3. Broncos (3-0; No. 3): With the Minnesota defense coming to town, maybe Peyton Manning should move from shotgun formation to punt formation.
4. Cardinals (3-0; No. 5): Arizona’s defensive backs have become Colin Kaepernick’s favorite receivers.
5. Bengals (3-0; No. 6): Maybe the best way to win a playoff game is to avoid one with a bye.
6. Falcons (3-0; No. 11): Dan Quinn and company made great halftime adjustments. Or the Cowboys didn’t. Or both.
7. Bills (2-1; No. 7): The Dolphins may regret not trying to hire Rex Ryan this year.
8. Cowboys (2-1; No. 4): On Sunday night, The Walking Dead returns to prime time.

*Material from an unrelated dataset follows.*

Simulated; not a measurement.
{"formula": "Sr2ZnS3", "space_group": "Pnma", "property": "point defect", "of": {"defect": "Sr vacancy", "site": ["Sr", "4c", 0.2424, 0.25, 0.9579]}, "method": {"name": "HSE06 supercell at one k-point, with the atoms held where r²SCAN left them after a search in PBEsol, and corrected for its size", "program": "VASP 6.6.1, with our DFT code for the band gap and the permittivities, and pydefect 0.10.1 for the correction"}, "notes": ["At a charge of 0 or above, the vacancy's holes can bond the anions around it in many ways. So further starting structures brought those anions together, or moved one towards the empty site. The most promising new structures, if any, were also relaxed in r²SCAN, and count where it finds them clearly lower. A still lower one isn't ruled out.", "Only the nearest neighbours are listed, so longer bonds may be left out.", "The remaining notes are on the crystal's structure and ground state.", "The gap in r²SCAN is typically 20 to 30% too narrow, by our tests."], "caution": "Some of these results are doubtful; see the notes after them.", "structure": {"cell": {"a": 8.481, "b": 4.072, "c": 16.438}, "sites": [["Sr", "4c", 0.0804, 0.25, 0.2149], ["Sr", "4c", 0.2424, 0.25, 0.9579], ["Zn", "4c", 0.128, 0.25, 0.6338], ["S", "4c", 0.0061, 0.25, 0.4006], ["S", "4c", 0.1812, 0.25, 0.7737], ["S", "4c", 0.3737, 0.25, 0.5719]], "relaxed_in": "r²SCAN", "starting_structure": "a calculated one from the Materials Project"}, "values": {"host_band_gap_eV": 3.38, "stable_charges": [2, 0, -2], "transition_levels": [{"charges": "+2/0", "above_valence_band_eV": 0.7, "below_conduction_band_eV": 2.68}, {"charges": "0/-2", "above_valence_band_eV": 1.09, "below_conduction_band_eV": 2.29}]}, "ground_state": {"method": "r²SCAN", "program": "our DFT code", "energy_above_hull_meV_per_atom": 36, "magnetic_order": "none"}, "notes_on_the_results": {"notes": ["Charges from +4 to −2 were calculated, in a supercell of 96 atoms whose images lie 11.8 Å apart. There, at one mean-value k-point, away from Γ, VASP relaxed 49 defect structures with PBEsol, and then, with r²SCAN, the best at each charge that the defect held. A relaxation stops, often at its first step in the second functional, once it is predicted to gain under 4 meV more in the first or 8 meV in the second, and that gain is counted. One that runs out of steps may have up to 50 meV left. The size correction (after Kumagai and Oba) uses a static permittivity of 11.5 to 12.2 by axis. Of two sites it is on the one that is lowest at a charge of −2, by 0.35 eV in PBEsol. Its other charges were started only there, and on another site its levels may differ.", "VASP then ran HSE06 on seven of the defect's structures and on the perfect cell, with the atoms held. Those are the states that were stable in r²SCAN or might become so, and the hybrid hasn't tested any other charge. The valence-band top is the perfect cell's highest level, moved by r²SCAN's step from its k-point to the true top, and the gap of 3.4 eV is HSE06's by our DFT code.", "As the Fermi level rises through the gap, the defect's charge goes from +2 to 0, then −2. (+2/0) lies 0.70 eV above the valence-band top and 2.68 eV below the conduction-band bottom. It takes more than one electron at once (negative U), and there the charge +1 lies 0.80 eV higher. (0/−2) lies 1.09 eV above the valence-band top and 2.29 eV below the conduction-band bottom. It takes more than one electron at once (negative U), and there the charge −1 lies 0.54 eV higher.", "Counting from the valence-band top, the study from r²SCAN's energies, in the same gap, has (+2/0) at 0.66 eV; (0/−2) at 1.02 eV.", "At a charge of −2, its 7 nearest S (at first 2.94 to 3.23 Å away) move about 0.1 Å outwards. At a charge of 0, one S atom nearby moves 1.0 Å towards the site, and then has 1 S at 2.12 Å and 1 Zn at 2.39 Å, while one other S atom moves 1.0 Å towards the site. At a charge of +2, one S atom nearby moves 2.5 Å, into the empty site, and then has 2 S at 2.08 Å.", "HSE06 often makes so wide a gap too narrow, by a few tenths of an eV or, in the widest, by over 2 eV, so levels may lie further from one edge or both than is given, and one just inside the true gap may be missed."], "on_the_method": {"known_error": "This sort of defect wasn't checked systematically, but donors' levels deeper than 0.1 eV were 0.3 eV from measured ones on average, and anion vacancies' 0.5 eV."}}, "run_times": {"this_property": ["Our DFT code, r²SCAN single point (24 atoms, 16 k-points): 11 s on 4 vCPUs (AMD EPYC 9R45).", "Our DFT code, HSE06 single point (24 atoms, 24 k-points): 1.8 min on 32 vCPUs (AMD EPYC).", "Our DFT code, r²SCAN single point with band energies (24 atoms, 32 k-points, bands at 4 k-points): 33 s on 4 vCPUs (AMD EPYC).", "Our DFT code, r²SCAN DFPT Γ-point phonons, permittivity and Born charges with their ground state (24 atoms, 30 k-points, further k-points of its own for the field's response): 2.3 min on 16 vCPUs (AMD EPYC).", "pydefect, finite-size charge corrections, 57 runs: 2 to 10 s each on 4 vCPUs, summing to 2.7 min.", "Its runs, timed or not, include those on the perfect crystal, and the semilocal search for the defect's structures."]}}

Next week, that zombie show will be back on AMC.
9. Seahawks (1-2; No. 10): It doesn’t matter if the offense is struggling when the defense is giving up no points.
10. Panthers (3-0; No. 13): Is Jared Allen too old to draw roughing the passer penalties?
11. Steelers (2-1; No. 12): Can Mike Vick stay healthy for 4-6 weeks?
12. Chiefs (1-2; No. 8): They’re on to Cincinnati. Where they’ll also be on to 1-3.
13. Vikings (2-1; No. 19): Three weeks after a stinker against the 49ers, the Vikings can make a statement against the Broncos.
14. Jets (2-1; No. 14): The New York Jets, finding new and innovative ways to create dysfunction since 1999. If not much earlier than that.
15. Ravens (0-3; No. 9): Never before has one team been so unable to cover one receiver.
16. Dolphins (1-2; No. 15): Could the guy who replaced Tony Sparano get the same post-London treatment as the guy Sparano replaced last year?
17. Rams (1-2; No. 16): Based on Sunday’s crowd, Stan Kroenke possibly thought he’d built a new stadium in Pennsylvania.
18. Raiders (2-1; No. 25): Latavius Murray says the goal is to win the division, and that may not be all that far-fetched.
19. Chargers (1-2; No. 17): “At least we didn’t give up 300 yards to Adrian.”
20. Colts (1-2; No. 21): “Yeah! We came back from a double-digit deficit we deserved to be in to beat a team that won two games last year!”
21. Browns (1-2; No. 20): Glass half full assessment? They didn’t give up when they were down by 17.
22. Eagles (1-2; No. 30): Glass half empty assessment? They nearly gave up when they were up 24.
23. Texans (1-2; No. 22): Glass exactly at midpoint analysis? Folks hated the old field, and they hate the new one, too.
24. Titans (1-2; No. 23): Glass slipper shatters early.
25. Giants (1-2; No. 26): Victor Cruz’s return can make them better. If he’s going to play defense.
26. Jaguars (1-2; No. 24): A one-point loss counts the same in the standings as a blowout. And that’s the best thing that can be said about the Foxboro experience.
27. 49ers (1-2; No. 18): Which happens first — 49ers fans clamor for Blaine Gabbert or they become Raiders fans?
28. Lions (0-3; No. 27): “The best 0-3 team in NFL history” will soon be “the best 0-4 team in NFL history.”
29. Washington (1-2; No. 28): Crazy as it sounds, this team could still win the division.
29. Buccaneers (1-2; No. 29): Last year, a 1-2 start would have been promising in the NFC South. This year, with two of the teams at 3-0, the Bucs already are playing for third place.
31. Saints (0-3; No. 31): The reports and counter-reports regarding whether Drew Brees has a torn rotator cuff is almost as exciting as the team’s games.
32. Bears (0-3; No. 32): If the reward for stinking is being traded to a contender, count on a lot more stink in Chicago.